I am sitting in the coffee shop (oops, I should say “café”) at Book Passage, one of the last great independent bookstores in the San Francisco Bay Area. The place is hopping – as far as the patrons, who, by the looks of it, are mostly over 60, can hop ... and some look like they could out-hop a couple of 30-year-olds easily. The younger crowd, numbering well under five, if at that, is almost motionless and silent, with only their fingers moving and interacting with the world at large via the keyboards of their laptops.
I came here to write, along with a couple of friends who are working on big projects of their own. But the words are not coming. Or to be more exact, the focus is elusive, as the few words trickle through the fingers down from the gooey mess of them in the imagination.

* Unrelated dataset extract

Approximate values from a learned model (not simulated directly)

At the ML-DFT (r2SCAN) level, P–Ta–O–N glass (18.1 at.% P, 14.2 at.% Ta, 41.3 at.% O and 26.4 at.% N) (remark: a learned potential made the glass) shows a static relative permittivity ε_r of 12. According to ML-DFT (r2SCAN), Zr–Lu–O glass (29.6 at.% Zr, 4.4 at.% Lu and 65.9 at.% O) (remark: a learned potential made the glass) has a static relative permittivity ε_r of 23. According to ML-DFT (r2SCAN), amorphous Ge59Al32Y9 oxide (remark: a learned potential made the glass) has a static relative permittivity ε_r of 9. At the ML-DFT (r2SCAN) level, Ti–Te–Ta–Nb–O glass (12.5 at.% Ti, 11.9 at.% Te, 5.4 at.% Ta, 2.2 at.% Nb and 67.9 at.% O) (remark: a learned potential made the glass) shows a static relative permittivity ε_r of 24. At the ML-DFT (r2SCAN) level, Si–B–Zr–Y–O–N glass (28.4 at.% Si, 3 at.% B, 3 at.% Zr, 2.6 at.% Y, 47.3 at.% O and 15.8 at.% N) (remark: a learned potential made the glass) shows a static relative permittivity ε_r of 6.6. At the ML-DFT (r2SCAN) level, Ga2S3 glass (remark: a learned potential made the glass) shows a static relative permittivity ε_r of 10. According to ML-DFT (r2SCAN), Al–Si–Sc–O–N glass (20.3 at.% Al, 11.1 at.% Si, 8.4 at.% Sc, 50 at.% O and 10.2 at.% N) (remark: a learned potential made the glass) has a static relative permittivity ε_r of 10. According to ML-DFT (r2SCAN), amorphous Al38Hf29Ta21Si12 oxide (remark: a learned potential made the glass) has a static relative permittivity ε_r of 12. According to ML-DFT (r2SCAN), GeAsSe glass (atomic ratio Ge:As:Se = 23:15:62) (remark: a learned potential made the glass) has a static relative permittivity ε_r of 9. According to ML-DFT (r2SCAN), TaTeS glass (atomic ratio Ta:Te:S = 33:45:22) (remark: a learned potential made the glass) has a static relative permittivity ε_r of 19. According to ML-DFT (r2SCAN), Al–Zr–Na–O–N glass (22.6 at.% Al, 14.1 at.% Zr, 3.6 at.% Na, 50.6 at.% O and 8.9 at.% N) (remark: a learned potential made the glass) has a static relative permittivity ε_r of 14. At the ML-DFT (r2SCAN) level, AgSiSe glass (atomic ratio Ag:Si:Se = 43:11:46) (remark: a learned potential made the glass) shows a static relative permittivity ε_r of 16. At the ML-DFT (r2SCAN) level, amorphous Si69Zr18Al7Ca6 oxynitride with 28% N (remark: a learned potential made the glass) shows a static relative permittivity ε_r of 8. At the ML-DFT (r2SCAN) level, amorphous Ta19Sb15Te51As15 (remark: a learned potential made the glass) shows a static relative permittivity ε_r of 28. According to ML-DFT (r2SCAN), SiAs glass (atomic ratio Si:As = 46:54) (remark: a learned potential made the glass) has a static relative permittivity ε_r of 13. According to ML-DFT (r2SCAN), amorphous Hf75Al11Zr11Mg3 oxynitride with 28% N (remark: a learned potential made the glass) has a static relative permittivity ε_r of 22.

Why do we write in cafés? Why the public display of something, which in my mind, is so private and in needing solitude for the blossoming of ideas to turn into the ripe fruit of communication? There’s the rub, though. It may well be that for me writing is a process of distillation that involves a survey of the external and internal world, an inventory of emotions, and a “reasoned” engagement of all this “data” into an argument, even if that argument takes the form of a poem.
In the café, if I try to write, I can’t hear my own voice. The clamor of the world takes up all the psychic space and the muse goes in full social mode, wanting to chat at best and to amuse at worst. Which might just be how other writers like their muse to deliver the goods – I mean message – for them.
I am beginning to think that my idea of writing has morphed into an impediment. All that concern with the distillation and the proper “aging” of ideas so that the spirit of a voice will give it unmistakable (and inimitable) flavor is superfluous for palates that crave and are satiated only by the flavor of the quickest and the latest bit/byte is antiquated. It smells of lavender and roses, of talcum powder and other cloying hints of generations whose hold on the "nowness" of reality is slipping.
Maybe the rise of Instagram and countless other photo-sharing apps that let us play with filters is there to evoke that depth of experience that words used to dig and color for us when writers and readers had more time and fewer social apps to connect them 24/7. Sure, smart phones make it a snap to record images of moments from our lives, but the plethora of filtered images, to me, is a sign of an appetite for something less literal and more literary.
But I digress… which is exactly the point I was trying to make about writing in coffee shops.